Assignment> Looking at the records below, say how many lines include "remark", and add nothing else.

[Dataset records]
------------------------------------------------
InAu2Bi (Pm, #6) by r²SCAN (remark: doubtful: it relaxed to a cell whose proportions differ from the given one's by over 8%) -> bulk modulus 80 GPa
Au3Cu (P63/mmc, #194) by MACE-MPA-0 (machine-learned potential) -> atomic volume 16.8 A^3/atom; vs measured: Au3Cu (Pm-3m): volume = 15.76 Å³/atom (diffraction)
WZn2Ga (P4/mmm, #123) by HSE06 -> second-order elastic constant C13 133.5 GPa, second-order elastic constant C33 187.2 GPa, second-order elastic constant C44 95.78 GPa, Poisson's ratio (Hill) 0.317
LuTaO4 (P2/c, #13), uniaxial strain ∥ [010]: +0.8% by HSE06 -> cell length a 5.005 Å, b-axis lattice constant 5.723 Å, lattice constant c 5.223 Å, D_calc 9.341 g/cm³, ⟨dNN⟩ 1.968 Å, minimum first-shell distance around Lu 2.199 Å; vs measured: LuTaO4 (M'-type fergusonite, P2/a, P2/c): a = 5.237, b = 5.424, c = 5.058 Å (ceramic, P2/a setting, powder XRD, on the paper's own axes); unstrained LuTaO4 (phase not stated): density = 9.75 g/cm³
In3Ga2Al2Sb7 (R3m, #160) by PET-OMat-S+D3(BJ) (machine-learned potential) -> atomic volume 31.5 A^3/atom
SiBr4 (I-42m, #121) by rVV10 (remark: without LO-TO splitting) -> highest-frequency Γ mode without LO–TO splitting 439 1/cm
Ag2HgGeS4 (I-42m, #121) by mBEEF -> atomic volume 23.4 A^3/atom
BaAlZn2Ga2 (P-3m1, #164) by PBEsol+D3(BJ) -> E_form -0.25 eV atom⁻¹
GdCuO2 (R-3m) by PBEsol -> cell length a 3.590 Å, lattice constant c 16.88 Å, D_calc 6.686 g/cm³, ⟨dNN⟩ 1.923 Å, mean interatomic distance between copper and its 2 nearest neighbouring atoms 1.795 Å
BaMgAg2Ga (Imm2, #44) by HISS (remark: doubtful: it relaxed to a cell whose proportions differ from the given one's by over 8%) -> computed electronic band gap 0.00 eV
PtAu2 (Cmcm, #63) by r²SCAN -> E_form 0.05 eV atom⁻¹
TlCdRhI6 (P312, #149) by revPBE0 (remark: without LO-TO splitting) -> highest-frequency Γ mode without LO–TO splitting 201 1/cm
InGaB2N4 (I-42m), -0.8% uniaxial strain along [001] by PBEsol -> atomic volume 9.1 A^3/atom
ordered Mg0.5Hg0.5S (Pmc21, #26) by PBEsol -> me* 0.16 m_0
VRuSi (P63/mmc, #194) by HSE06 -> computed electronic band gap 0.00 eV
Sn2ZnO2Cl2 (C2/m) by r2SCAN+rVV10 -> direction-averaged hole mass mh (harmonic mean) 0.836 m_0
------------------------------------------------
Written answer> 4